Senior Data Platform Engineer

Kestra Holdings•Tempe, AZ

About The Position

We are seeking a seasoned Databricks Data Engineer with expertise in Azure cloud services and the Databricks Lakehouse platform. The role involves designing and optimizing large-scale data pipelines, modernizing cloud-based data ecosystems, and enabling secure, governed data solutions.

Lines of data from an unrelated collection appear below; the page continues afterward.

Calculated properties

compound; space group; case; theory; electron band mass [m_0]; expt.
SnSiO3; R-3; -; GGA-PBEsol; 0.85; -
PtZrTiS6; -; free-standing 2D crystal, biaxially strained in plane by +3%; GLLB-SC; 1.13; -
Sr2SnZrO6; Pmm2; at 4 GPa; GGA-PBEsol; 0.33; -
Zn4S3Se; Pm; -; GGA-PBE; 0.16; -
Li2RhInO4; P-3m1; -; SCAN; 0.44; -
Pb3Ti2SnO9; Cm; +0.75% (001) biaxial strain; GGA-PBE; 0.93; -
high quartz (silicon(IV) oxide); -; -1% (0001) biaxial strain; GGA-PBE; 0.52; SiO2 (amorphous): electron mass = 0.5 m_e (film, tunnelling effective mass, thermally grown thin oxide, Fowler-Nordheim tunnelling)
Ga2AlN3; P63mc; applied [0001]–[11-20] shear of +3.38%; RPBE; 0.22; -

{"compound": "rhombohedral Zn₂Cd₂Te₃Se", "space_group": "R3m", "method": "Stillinger-Weber (force field)", "stiffness matrix element C44 [GPa]": 20.68, "highest Γ-point phonon frequency of the simulation cell [cm-1]": 291.0, "Poisson's ratio (Voigt–Reuss–Hill average)": 0.304, "longitudinal wave velocity of the polycrystalline aggregate [km/s]": 3.758, "transverse sound velocity vt of the polycrystalline aggregate [km/s]": 1.995, "θD^el [K]": 214.7}
{"compound": "trigonal Sn₂Zr₂S₇Se", "space_group": "P3m1", "method": "PET-OMat-S+D3(BJ) (machine-learned potential)", "stiffness matrix element C44 [GPa]": 9.84, "Poisson's ratio (Voigt–Reuss–Hill average)": 0.245}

Calculated properties

crystal  space group  case  theory  surface energy per unit area [J m⁻²]
Fe2TiAl  Fm-3m  (111) surface  r2SCAN meta-GGA  2.23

Strong skills in SQL, Python, PySpark, ETL/ELT frameworks, and experience with Delta Lake, Unity Catalog, and CI/CD automation are essential.

Requirements

8+ years of experience designing and developing scalable data pipelines in modern data warehousing environments, with full ownership of end-to-end delivery.
Expertise in data engineering and data warehousing, consistently delivering enterprise-grade solutions.
Proven ability to lead and coordinate data initiatives across cross-functional and matrixed organizations.
Advanced proficiency in SQL, Python, and ETL/ELT frameworks, including performance tuning and optimization.
Hands-on experience with Azure, Snowflake, and Databricks, and integration with enterprise systems.

Responsibilities

Design, build, and optimize large-scale data pipelines on the Databricks Lakehouse platform, ensuring reliability, scalability, and governance.
Modernize the Azure-based data ecosystem, contributing to cloud architecture, distributed data engineering, data modeling, security, and CI/CD automation.
Utilize Apache Airflow and similar tools for orchestration and workflow automation.
Work with financial or regulated datasets, applying strong compliance and governance practices.
Develop and optimize ETL/ELT pipelines using Python, PySpark, Spark SQL, and Databricks notebooks.
Design and optimize Delta Lake data models for reliability, performance, and scalability.
Implement and manage Unity Catalog for RBAC, lineage, governance, and secure data sharing.
Build reusable frameworks using Databricks Workflows, Repos, and Delta Live Tables.
Create scalable ingestion pipelines for APIs, databases, files, streaming sources, and MDM systems.
Automate API ingestion and workflows using Python and REST APIs.
Support data governance, lineage, cataloging, and metadata initiatives.
Enable downstream consumption for BI, data science, and application workloads.
Write optimized SQL/T-SQL queries, stored procedures, and curated datasets for reporting.
Automate deployments, DevOps workflows, testing pipelines, and workspace configuration.